With drought years starting to outnumber the years of plentiful rainfall in the lower Southeast, irrigation has become more of a necessity than a luxury, prompting growers to seek more efficient ways of determining when to irrigate and how much to apply, such as using soil moisture sensors.
Researchers at the Stripling Irrigation Park in Camilla, Ga., are exploring all facets of irrigation, including the use of soil moisture sensors and the radio telemetry required to transmit data back to farmers, says Calvin Perry, superintendant of the park.
“Irrigation has grown significantly in Georgia in recent years,” says Perry. “We now have more than 13,000 center pivots in the state, with more than 1,000,000 acres irrigated. The ratio of groundwater to surface water irrigation sources is about 2:1.”

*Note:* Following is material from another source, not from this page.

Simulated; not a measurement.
{"property": "nucleation of a metal on a surface: a small cluster, flat against heaped", "metal": "Ta", "atoms": 2, "substrate": "bare TiN(111), ending in Ti", "series": ["Ta clusters on bare TiN(111), ending in Ti, by the number of atoms", "Clusters of 2 atoms on bare TiN(111), ending in Ti, by the metal", "Clusters of 2 Ta atoms, by the substrate"], "slab": "The slab was cut from the bulk crystal, with 7 atomic layers, of which 4 are Ti. The lowest 3 are held at the bulk's places. A held layer of O covers its back. Its cell has 96 atoms. This slab's lowest state is magnetic in r²SCAN+rVV10, and more weakly so in RPBE, which wasn't checked against a measurement.", "method": "Plane-wave PAW DFT, with a dipole correction, a 3×3 k-mesh and 0.15 eV of Gaussian smearing, from which the energies are extrapolated to none. PBEsol (cutoff 510 eV) chose the structures. r²SCAN+rVV10 (570 eV) and RPBE (510 eV) relaxed those again wherever they give a value, with no wider search. All are on r²SCAN+rVV10's lattice. In the DFT code each final energy had a search for lower electronic states with collinear spins, which doesn't try every magnetic order. There is no spin–orbit, zero-point or thermal term, and no vibrations were calculated. The free atom is in each method's lowest state, which needn't be the real atom's.", "search": "The learned potentials PET-MAD-S v1.6.0 and PET-OMat-S v1.0.0 (with D3) and a third one relaxed 350 random, grown and altered starts, and any that split or came within 4.3 Å of its periodic image was dropped. PBEsol at 450 eV on a 2×2 k-mesh shifted off Γ began to relax 8 of their low structures, and went on with 2, of which 1 had the full settings. A potential also chose some of the relaxations' steps, but every structure here ends on DFT's own forces (at most 0.06 eV/Å, or 0.08 in the other relaxed methods).", "definitions": "A cluster is heaped if an atom sits on top of others, or stands over 1.2 Å above one and clearly further from the slab, so an upright one counts. Any other is called flat, and can be tilted, puckered or even three-dimensional. Either may be a saddle. One under which a bond of the slab has parted counts apart, as reacted. Reactions, alloying and defects weren't searched for. But for their difference, the energies are of the lower of flat and heaped, and a positive binding is a gain.", "known_errors": "This method missed our own marks against measurements. In r²SCAN+rVV10, dimers' binding on metals had a median error of 47% (0.09 eV; always guessing the measured median gives 34%), too strong in 6 of 14, with the right sign in 10 of 11 changes over 0.1 eV. Lone atoms' binding, nearly all on metals, had a median error of 26% (0.53 eV; always guessing the measured median gives 15%), too strong in 21 of 26, with the right sign in 48 of 62 changes over 0.1 eV. Whether the flat cluster of six is the lower gave the observed wetting in 50 of 59 pairs, and wrongly said 'wets' in 9 and 'does not wet' in 0, while guessing that metals alone are wetted gets 50. No nitride, silica or passivated face was among these. A search of twice the effort from another seed, on 25 random pairs of this sort, ended over 0.1 eV lower for 8 of 129 structures and as much higher for 1 (by at most 1.2 eV, or 11% of that one's binding against free atoms). It found 6 forms that the first hadn't, and missed 3. With a denser mesh (and a metal one layer thicker) or a wider sheet, the binding per atom of 12 clusters of four against free atoms moved by at most 0.09 eV (2%). Heaped less flat moved by at most 0.11 eV (10% of its mean size), but for one case whose new search missed the lowest heap, by 2.0 eV.", "doubts": ["Some of these results are doubtful; see the notes after them."], "energies_eV": {"binding per atom, against lone adatoms": {"PBEsol": 0.84, "r²SCAN+rVV10": 0.53, "RPBE": 0.65}, "binding of the last atom, against a lone adatom": {"PBEsol": 1.68, "r²SCAN+rVV10": 1.05, "RPBE": 1.29}, "energy per atom over the bulk metal": {"PBEsol": 1.47, "r²SCAN+rVV10": 1.56, "RPBE": 1.3}, "binding per atom, against free atoms": {"PBEsol": 7.47, "r²SCAN+rVV10": 6.74, "RPBE": 6.18}}, "agreement_on_the_sign": {"binding per atom, against lone adatoms": "all 3 methods agree"}, "forms_not_found": {"heaped": "The potentials' search gave no heaped structure, so DFT tried none."}, "structures_in_PBEsol": {"surface_cell_ang": [[10.35, 0.0], [-5.17, 8.96]], "flat": {"shape": "a line", "raised_atoms": 0, "distances_between_neighbours_ang": [2.42], "each_atom's_nearest_in_the_slab_ang": ["Ti 2.54, Ti 2.72, Ti 2.73", "Ti 2.47, Ti 2.81, Ti 2.81"], "heights_over_the_clean_slab's_highest_atom_but_H_ang": [2.08, 2.07], "largest_move_of_a_slab_atom_but_H_ang": 0.1, "bader_charge_e": -1.11, "atoms'_Hirshfeld_moments_muB": [0.0, 0.0], "moment_of_the_cell_muB": 2.4, "work_function_eV": 3.78, "binding_within_the_cluster_lifted_off_and_frozen_eV": 4.87, "binding_of_that_frozen_cluster_to_the_slab_eV": 10.06, "distance_to_its_periodic_image_ang": 7.9, "atoms_from_its_middle_ang": ["Ta -1.21 0.00 0.00", "Ta 1.21 0.00 0.00"], "nearest_slab_atoms_ang": ["Ti 2.46 0.00 -2.14", "Ti -2.63 0.00 -2.10", "Ti -0.10 -1.42 -2.04", "Ti -0.10 1.42 -2.04", "N 0.75 0.00 -3.26"]}}, "lone_adatom": {"binding_against_the_free_atom_eV": {"PBEsol": 6.62, "r²SCAN+rVV10": 6.21, "RPBE": 5.53}, "in_PBEsol": {"each_atom's_nearest_in_the_slab_ang": ["Ti 2.58, Ti 2.60, Ti 2.60"], "heights_over_the_clean_slab's_highest_atom_but_H_ang": [1.97], "largest_move_of_a_slab_atom_but_H_ang": 0.08, "bader_charge_e": -0.6, "atoms'_Hirshfeld_moments_muB": [1.5], "moment_of_the_cell_muB": -2.1, "work_function_eV": 4.1}}, "free_atom's_unpaired_electrons": {"PBEsol": 3.0, "r²SCAN+rVV10": 3.0, "RPBE": 3.0}, "bulk_metal_cohesive_energy_eV": {"PBEsol": 8.93, "r²SCAN+rVV10": 8.3, "RPBE": 7.48}, "clean_slab_in_PBEsol": {"work_function_eV": 4.6}, "notes_on_the_results": {"doubts": ["Under the lone adatom, the slab's own moment changed by -4 μB in PBEsol.", "Under the flat cluster, the slab's own moment changed by -5 μB in PBEsol.", "The program questioned the state or energy of the lone adatom in r²SCAN+rVV10 (unconfirmed_state), the lone adatom in RPBE (unconfirmed_state), the flat cluster in PBEsol (unconfirmed_state) and the flat cluster in r²SCAN+rVV10 (unconfirmed_state).", "The clean slab is magnetic in PBEsol, r²SCAN+rVV10 and RPBE, which may be an artefact, and the energies there include whatever of that magnetism the metal quenches."]}, "run_times": ["relaxations with a learned potential, and not DFT, 5 runs (97 to 98 atoms): 1 to 13 s each on one shared H100.", "search for a cluster's structures on the learned potential PET-MAD-S v1.6.0, 2 runs (97 to 98 atoms): 155 to 259 s each on 8 vCPUs (AMD EPYC, Intel Xeon).", "search for a cluster's structures on the learned potential PET-OMat-S v1.0.0, 2 runs (97 to 98 atoms): 219 to 277 s each on 8 vCPUs (AMD EPYC, Intel Xeon).", "PBEsol points of a first look at a cluster, in the DFT code, 4 runs (97 to 98 atoms): 108 to 205 s each on 16 vCPUs (AMD EPYC).", "PBEsol points of a first look at a cluster (first steps chosen on PET-MAD-S v1.6.0, corrected to them), in the DFT code, 4 runs (97 to 98 atoms): 181 to 479 s each on 16 vCPUs (AMD EPYC, Intel Xeon).", "PBEsol points of a first look at a cluster (first steps chosen on PET-OMat-S v1.0.0, corrected to them), in the DFT code, 8 runs (97 to 98 atoms): 126 to 458 s each on 16 vCPUs (AMD EPYC, Intel Xeon).", "PBEsol points that relax a cluster (first steps chosen on PET-OMat-S v1.0.0, corrected to them), in the DFT code, 2 runs (97 to 98 atoms): 261 to 1,507 s each on 16 vCPUs (AMD EPYC, Intel Xeon).", "PBEsol points that relax a cluster, with the search for lower states (first steps chosen on PET-OMat-S v1.0.0, corrected to them), in the DFT code, 2 runs (97 to 98 atoms): 302 to 1,577 s each on 32 vCPUs (AMD EPYC, Intel Xeon).", "r²SCAN+rVV10 points that relax a cluster, with the search for lower states (first steps chosen on PET-OMat-S v1.0.0, corrected to them), in the DFT code, 2 runs (97 to 98 atoms): 1,599 to 2,900 s each on 32 vCPUs (Intel Xeon).", "RPBE points that relax a cluster, with the search for lower states (first steps chosen on PET-OMat-S v1.0.0, corrected to them), in the DFT code, 2 runs (97 to 98 atoms): 997 to 1,709 s each on 32 vCPUs (Intel Xeon).", "PBEsol single points of a cluster lifted off its slab, with the search for lower states, in the DFT code (2 atoms): 36 s on 8 vCPUs (AMD EPYC).", "r²SCAN+rVV10 relaxation of a clean slab (96 atoms): 1,530 s on 16 vCPUs (AMD EPYC).", "PBEsol relaxation of a clean slab, 2 runs (96 atoms): 63 to 603 s each on 16 vCPUs (AMD EPYC).", "test of whether clusters break a slab's bonds, on the learned potential PET-MAD-S v1.6.0 (100 atoms): 415 s on 4 vCPUs (AMD EPYC).", "test of whether clusters break a slab's bonds, on the learned potential PET-OMat-S v1.0.0 (100 atoms): 239 s on 4 vCPUs (AMD EPYC).", "drawing of a cluster's random starts, 14 runs (97 to 102 atoms): 1 to 5 s each on 4 vCPUs (AMD EPYC, Intel Xeon).", "PBEsol points that relax a cluster (first steps chosen on PET-MAD-S v1.6.0, corrected to them), in the DFT code (97 atoms): 740 s on 16 vCPUs (Intel Xeon).", "RPBE relaxation of a clean slab, 2 runs (96 atoms): 60 to 536 s each on 16 vCPUs (AMD EPYC).", "PBEsol single point of a clean slab, with the search for lower states, in the DFT code (96 atoms): 667 s on 16 vCPUs (AMD EPYC).", "PBEsol states of a free atom in the DFT code (1 atoms): 22 s on 8 vCPUs (AMD EPYC).", "PBEsol relaxation of a bulk metal in the DFT code (1 atoms): 12 s on 8 vCPUs (AMD EPYC).", "r²SCAN+rVV10 single point of a clean slab, with the search for lower states, in the DFT code (96 atoms): 1,490 s on 16 vCPUs (AMD EPYC).", "r²SCAN+rVV10 states of a free atom in the DFT code (1 atoms): 64 s on 8 vCPUs (AMD EPYC).", "r²SCAN+rVV10 relaxation of a bulk metal in the DFT code (1 atoms): 18 s on 8 vCPUs (AMD EPYC).", "RPBE single point of a clean slab, with the search for lower states, in the DFT code (96 atoms): 552 s on 16 vCPUs (AMD EPYC).", "RPBE states of a free atom in the DFT code (1 atoms): 22 s on 8 vCPUs (AMD EPYC).", "RPBE relaxation of a bulk metal in the DFT code (1 atoms): 14 s on 8 vCPUs (AMD EPYC)."]}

0.6667, 0.3333, 0.3739], ["Ga", 0.8333, 0.6667, 0.3739], ["Ga", 0.8333, 0.1667, 0.3739], ["N", 0.1667, 0.6667, 0.3604], ["N", 0.3333, 1.0, 0.3604], ["N", 0.1667, 0.1667, 0.3604], ["N", 0.3333, 0.5, 0.3604], ["N", 0.5, 0.8333, 0.3604], ["N", 0.5, 0.3333, 0.3604], ["N", 0.6667, 0.6667, 0.3604], ["N", 0.8333, 1.0, 0.3604], ["N", 0.6667, 0.1667, 0.3604], ["N", 0.8333, 0.5, 0.3604], ["N", 0.0, 0.8333, 0.3604], ["N", 1.0, 0.3333, 0.3604], ["H", 0.3333, 1.0, 0.3388], ["H", 0.1667, 0.1667, 0.3388], ["H", 0.3333, 0.5, 0.3388], ["H", 0.5, 0.8333, 0.3388], ["H", 0.6667, 0.6667, 0.3388], ["H", 0.6667, 0.1667, 0.3388], ["H", 0.8333, 0.5, 0.3388], ["H", 0.0, 0.8333, 0.3388], ["H", 1.0, 0.3333, 0.3388], ["Ga", 0.0009, 0.5051, 0.0011], ["Ga", 0.1747, 0.831, 0.9985], ["Ga", 0.0071, 0.9983, 0.0005], ["Ga", 0.166, 0.3313, 0.0015], ["Ga", 0.3351, 0.6635, 0.0006], ["Ga", 0.3377, 0.1629, 0.0025], ["Ga", 0.4987, 0.4953, 0.9996], ["Ga", 0.6692, 0.8342, 0.0002], ["Ga", 0.5074, 0.0016, 0.0001], ["Ga", 0.6734, 0.3375, 0.0011], ["Ga", 0.832, 0.6658, 0.997], ["Ga", 0.8389, 0.1739, 0.999], ["N", 0.1713, 0.6671, 0.0142], ["N", 0.3387, 0.9981, 0.014], ["N", 0.1707, 0.1664, 0.0141], ["N", 0.3353, 0.4972, 0.014], ["N", 0.5026, 0.8329, 0.0134], ["N", 0.5029, 0.3332, 0.0139], ["N", 0.665, 0.6642, 0.0126], ["N", 0.8386, 0.0019, 0.0127], ["N", 0.6716, 0.1691, 0.0138], ["N", 0.8353, 0.5048, 0.0141], ["N", 0.0033, 0.8288, 0.0122], ["N", 0.0037, 0.3382, 0.0139], ["Ga", 0.1673, 0.6671, 0.055], ["Ga", 0.3338, 0.9987, 0.0551], ["Ga", 0.1671, 0.1666, 0.0554], ["Ga", 0.3339, 0.5, 0.055], ["Ga", 0.5003, 0.8333, 0.0547], ["Ga", 0.5009, 0.3341, 0.0551], ["Ga", 0.6668, 0.6661, 0.0543], ["Ga", 0.8341, 0.0008, 0.0544], ["Ga", 0.6673, 0.1669, 0.0548], ["Ga", 0.8337, 0.5014, 0.0549], ["Ga", 0.0002, 0.8315, 0.0539], ["Ga", 0.9999, 0.3338, 0.0551], ["N", 0.0, 0.5, 0.0685], ["N", 0.1667, 0.8333, 0.0685], ["N", 0.0, 0.0, 0.0685], ["N", 0.1667, 0.3333, 0.0685], ["N", 0.3333, 0.6667, 0.0685], ["N", 0.3333, 0.1667, 0.0685], ["N", 0.5, 0.5, 0.0685], ["N", 0.6667, 0.8333, 0.0685], ["N", 0.5, 0.0, 0.0685], ["N", 0.6667, 0.3333, 0.0685], ["N", 0.8333, 0.6667, 0.0685], ["N", 0.8333, 0.1667, 0.0685], ["Ga", 0.0, 0.5, 0.1099], ["Ga", 0.1667, 0.8333, 0.1099], ["Ga", 0.0, 0.0, 0.1099], ["Ga", 0.1667, 0.3333, 0.1099], ["Ga", 0.3333, 0.6667, 0.1099], ["Ga", 0.3333, 0.1667, 0.1099], ["Ga", 0.5, 0.5, 0.1099], ["Ga", 0.6667, 0.8333, 0.1099], ["Ga", 0.5, 0.0, 0.1099], ["Ga", 0.6667, 0.3333, 0.1099], ["Ga", 0.8333, 0.6667, 0.1099], ["Ga", 0.8333, 0.1667, 0.1099], ["N", 0.1667, 0.6667, 0.1235], ["N", 0.3333, 1.0, 0.1235], ["N", 0.1667, 0.1667, 0.1235], ["N", 0.3333, 0.5, 0.1235], ["N", 0.5, 0.8333, 0.1235], ["N", 0.5, 0.3333, 0.1235], ["N", 0.6667, 0.6667, 0.1235], ["N", 0.8333, 1.0, 0.1235], ["N", 0.6667, 0.1667, 0.1235], ["N", 0.8333, 0.5, 0.1235], ["N", 0.0, 0.8333, 0.1235], ["N", 1.0, 0.3333, 0.1235], ["Ga", 0.1667, 0.6667, 0.1649], ["Ga", 0.3333, 1.0, 0.1649], ["Ga", 0.1667, 0.1667, 0.1649], ["Ga", 0.3333, 0.5, 0.1649], ["Ga", 0.5, 0.8333, 0.1649], ["Ga", 0.5, 0.3333, 0.1649], ["Ga", 0.6667, 0.6667, 0.1649], ["Ga", 0.8333, 1.0, 0.1649], ["Ga", 0.6667, 0.1667, 0.1649], ["Ga", 0.8333, 0.5, 0.1649], ["Ga", 0.0, 0.8333, 0.1649], ["Ga", 1.0, 0.3333, 0.1649], ["N", 0.0, 0.5, 0.1784], ["N", 0.1667, 0.8333, 0.1784], ["N", 0.0, 0.0, 0.1784], ["N", 0.1667, 0.3333, 0.1784], ["N", 0.3333, 0.6667, 0.1784], ["N", 0.3333, 0.1667, 0.1784], ["N", 0.5, 0.5, 0.1784], ["N", 0.6667, 0.8333, 0.1784], ["N", 0.5, 0.0, 0.1784], ["N", 0.6667, 0.3333, 0.1784], ["N", 0.8333, 0.6667, 0.1784], ["N", 0.8333, 0.1667, 0.1784], ["Ga", 0.0, 0.5, 0.2199], ["Ga",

The concentration of center pivots is in southwest Georgia, he adds, with more than half of the center pivots in the state in the Lower Flint River Basin.
The primary questions asked in irrigation are, when do I irrigate, and how much do I apply? says Perry. “We feel like if irrigation is timed and scheduled better, it can be optimized. Potentially, we may be able to save irrigations towards the end of the season if soil moisture levels are where they need to be, and maybe we can save that cost of application.”
There are many different ways of scheduling irrigation, he says.
“First, you can do it the old-fashioned way by getting out into the field, kicking the soil, or looking at the leaves on the plants. Or, you can predict crop water use. You can run irrigation scheduling tools that make irrigation decisions based on soil moisture measurements.